The winners received their prizes at the Claas Greenhouse in Harsewinkel on the 19th of October. The main winners gave brief presentations to outline their work.
Cathrina Claas-Mühlhäuser, chair of the Board of Trustees since 2021, was delighted to welcome another batch of young professionals from seven European countries and Africa. “Talented youngsters from the areas of agriculture and engineering are vital to overcoming the challenges we are currently facing and will continue to face going forward.”
The individual prizes were awarded as follows:
- 1st prize: Patricia Ulbricht was awarded the leading prize for her Bachelor’s thesis on regenerative agriculture, which she wrote at the University of Leipzig. She will receive financial support totalling €7,200.
- 2nd prize: Paul Speitelsbach from the University of Hohenheim worked on the design of a tine-based traction system for lightweight robots used in the field. His thesis took second place with prize money of €6,000.
- 3rd prize: A student at Harper Adams University in the United Kingdom, Richard Geary, won the third prize. His thesis entitled “Maize Belongs to the Farmer, Not the Field” investigates the optimisation of harvesting technology and earned him a grant of €4,800.
- 4th prize: Lasse Clausen analysed the use of a Claas combine harvester in the field. The graduate of Neubrandenburg University of Applied Sciences received €3,600 in prize money.
Bonus prizes – Four bonus prizes, each worth €1,500, were awarded in addition to the annual scholarships.
- A student of Harper Adams University in England, John David Kendal Morgan, received the prize in the category of Technical Solutions to Improve Animal Welfare. His thesis explored the development of a low-cost imaging system to analyse the behaviour of poultry in small Kenyan pens.
- James Patrick Nicol Shaw, also a graduate of Harper Adams University, won in the category of Improved Nutrient Management for Food Production. His thesis investigated the mechanical durability of digestate pellets.
- Coming first in the Technical Engagement category, Nathanael Ebertshäuser used field testing to determine and compare the rolling resistances of three tractors. He is a graduate of the University of Hohenheim.
- Jessica Emminghaus – also from the University of Hohenheim – won in the Innovation category with her thesis on electrification in agricultural technology.
AgTex Doctoral Thesis Prize (Agricultural Engineering Doctoral Prize)
Malte von Bloh received this year’s inaugural doctoral prize in the field of agricultural engineering, which is endowed with €5,000. Von Bloh researches the digital monitoring of plants in his doctoral project at Technische Universität München. Dr Hermann Garbers, Deputy Chairman of the Board of Trustees, is patron of the award.
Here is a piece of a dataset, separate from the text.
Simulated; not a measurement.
{"formula": "SrZnTeO5", "space_group": "C2/c", "property": "Seebeck coefficient against doping and temperature", "of": {"carriers": "holes"}, "method": {"name": "Boltzmann equation at a constant relaxation time, on r²SCAN's bands with spin–orbit coupling", "program": "The DFT code and BoltzTraP2 26.3.1", "known_error": "In our only tests with gaps over 1 eV in r²SCAN, on three oxides and TiCoSb, whose gaps reach 2.2 eV, it fell short of all 14 measured coefficients, typically by a third."}, "notes": ["BoltzTraP2 interpolated the bands from 247 k-points that symmetry leaves distinct, and misses further points near the edges by about 1 meV.", "Each mass is that of one parabolic band with as many holes and the same conductivity or Seebeck coefficient.", "The values without an axis are for grains of all orientations side by side. In so low a symmetry the axes are the conductivity's principal ones, which are found anew at each doping and temperature.", "While one sign of carrier conducts, the coefficient depends on how the relaxation time changes with energy, and not on its length. The second set of values has scattering in proportion to the density of states, which in doped crystals missed measurements by more, nearly always falling short, and sometimes had the wrong sign.", "Doping only moves the Fermi level in the static crystal's bands, which is crude at 10²¹ per cm³. Phonon drag and polarons are left out, and whether the crystal can be so doped or so heated isn't calculated.", "The remaining notes are on the crystal's structure and ground state.", "The gap of an oxide of Zn, Cd, In or tetravalent Sn in r²SCAN is often half the real one."], "caution": "Some of these results are doubtful; see the notes after them.", "values": {"net_doping_per_cm3": [1e+18, 1e+19, 1e+20, 1e+21], "seebeck_coefficient_microvolt_per_K": {"300 K": [736, 538, 342, 157], "600 K": [807, 609, 410, 214], "900 K": [838, 639, 441, 242]}, "seebeck_coefficient_with_scattering_by_density_of_states_microvolt_per_K": {"300 K": [654, 456, 265, 108], "600 K": [762, 564, 367, 179], "900 K": [808, 610, 412, 216]}, "seebeck_coefficient_by_axis_microvolt_per_K": {"best conducting": {"300 K": [751, 553, 356, 165], "600 K": [808, 610, 412, 213], "900 K": [832, 634, 435, 235]}, "second": {"300 K": [706, 508, 315, 158], "600 K": [814, 616, 418, 223], "900 K": [845, 647, 448, 250]}, "third": {"300 K": [748, 549, 348, 132], "600 K": [792, 594, 396, 203], "900 K": [840, 642, 444, 249]}}, "conductivity_over_relaxation_time_1e18_per_ohm_m_s": {"300 K": [0.01, 0.1, 1.0, 9.0], "600 K": [0.0075, 0.075, 0.75, 7.0], "900 K": [0.0059, 0.059, 0.58, 5.5]}, "conductivity_over_relaxation_time_by_axis_1e18_per_ohm_m_s": {"best conducting": {"300 K": [0.015, 0.15, 1.5, 14], "600 K": [0.012, 0.12, 1.2, 11], "900 K": [0.009, 0.09, 0.89, 8.5]}, "second": {"300 K": [0.0095, 0.095, 0.92, 7.8], "600 K": [0.0066, 0.066, 0.66, 6.3], "900 K": [0.0054, 0.054, 0.53, 5.1]}, "third": {"300 K": [0.0061, 0.061, 0.61, 5.2], "600 K": [0.0043, 0.042, 0.42, 3.7], "900 K": [0.0032, 0.032, 0.32, 3.0]}}, "fermi_level_below_the_valence_band_top_eV": {"300 K": [-0.15, -0.09, -0.03, 0.04], "600 K": [-0.37, -0.25, -0.13, 0.0], "900 K": [-0.61, -0.43, -0.25, -0.06]}, "conductivity_mass_in_electron_masses": {"300 K": [2.8, 2.8, 2.8, 3.1], "600 K": [3.7, 3.8, 3.8, 4.0], "900 K": [4.8, 4.8, 4.8, 5.1]}, "seebeck_mass_in_electron_masses": {"300 K": [6.6, 6.6, 6.6, 6.5], "600 K": [5.7, 5.7, 5.6, 5.4], "900 K": [4.8, 4.8, 4.8, 4.6]}, "highest_power_factor_over_relaxation_time_1e10_W_per_m_K2_s": {"300 K": 22, "600 K": 32, "900 K": 32}, "doping_at_that_power_factor_per_cm3": {"300 K": 9e+20, "600 K": 1e+21, "900 K": 1e+21}, "seebeck_coefficient_at_that_power_factor_microvolt_per_K": {"300 K": 165, "600 K": 214, "900 K": 242}, "gap_of_these_bands_eV": 2.5}, "structure": {"cell": {"a": 6.773, "b": 9.397, "c": 7.418, "beta": 113.18}, "sites": [["Sr", "4e", 0, 0.334, 0.25], ["Zn", "4e", 0, 0.6911, 0.25], ["Te", "4a", 0, 0, 0], ["O", "4e", 0, 0.0655, 0.25], ["O", "8f", 0.094, 0.1902, 0.586], ["O", "8f", 0.206, 0.4464, 0.9222]], "relaxed_in": "r²SCAN", "starting_structure": "a calculated one from the Alexandria database"}, "ground_state": {"method": "r²SCAN", "program": "dft", "energy_above_hull_meV_per_atom": 5, "magnetic_order": "none"}, "notes_on_the_results": {"notes": ["The bands have a gap of 2.50 eV, against a gap of 2.50 eV without spin–orbit coupling.", "Within 0.3 eV of their top, the valence bands have maxima at Γ (one valley), at the zone-boundary point k = (0.5, 0.5, 0) (2 valleys, 0.02 eV lower), at a point near k = (0.25, 0.25, −0.03) (4 valleys, 0.10 eV lower) and at Γ (one valley, 0.17 eV lower). Here k is in the reciprocal axes of the conventional cell. Valleys with a barrier of under 15 meV between them count as one.", "The highest power factor is sought among the dopings of 10¹⁷ to 10²¹ per cm³ that give the coefficient the carriers' own sign, and leave the Fermi level within 0.5 eV of the gap. At 600 and 900 K it is still rising at one of those limits."]}, "run_times": {"this_property": ["r²SCAN+SOC single point with band energies, 3 runs (16 atoms, 45 k-points): from 19 s (bands at 41 k-points) to 48 s (bands at 180 k-points) on 16 vCPUs (AMD EPYC), summing to 88 s.", "BoltzTraP2, band interpolation and Boltzmann transport (16 atoms, 12 bands, 247 irreducible k-points): 6 s on 4 vCPUs (AMD EPYC).", "BoltzTraP2, band interpolation and search for valleys (16 atoms, 12 bands, 247 irreducible k-points): 3 s on 4 vCPUs (AMD EPYC).", "Together these used 24 vCPU-minutes."]}}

International Student Prizes
The International Student Prizes worth €2,000 each were awarded to Henk Nap from Wageningen University (Netherlands), Christian Ciocirlie from the University of Life Sciences “King Mihai I” Timisoara (Romania), Benjamín Zvara from the Slovak University of Agriculture in Nitra (Slovakia), János Péter Jakus from Budapest BME University (Hungary) and Maciej Kubicki from Poznan University of Life Sciences (Poland). The Weihenstephan-Triesdorf scholarship went to Ibrahima Traore from Guinea.
The Claas Foundation was founded in 1999 and has awarded scholarships, bonus prizes and international prizes on an annual basis. It works with an international jury of experts from agricultural sciences and cooperates with universities in Germany and abroad.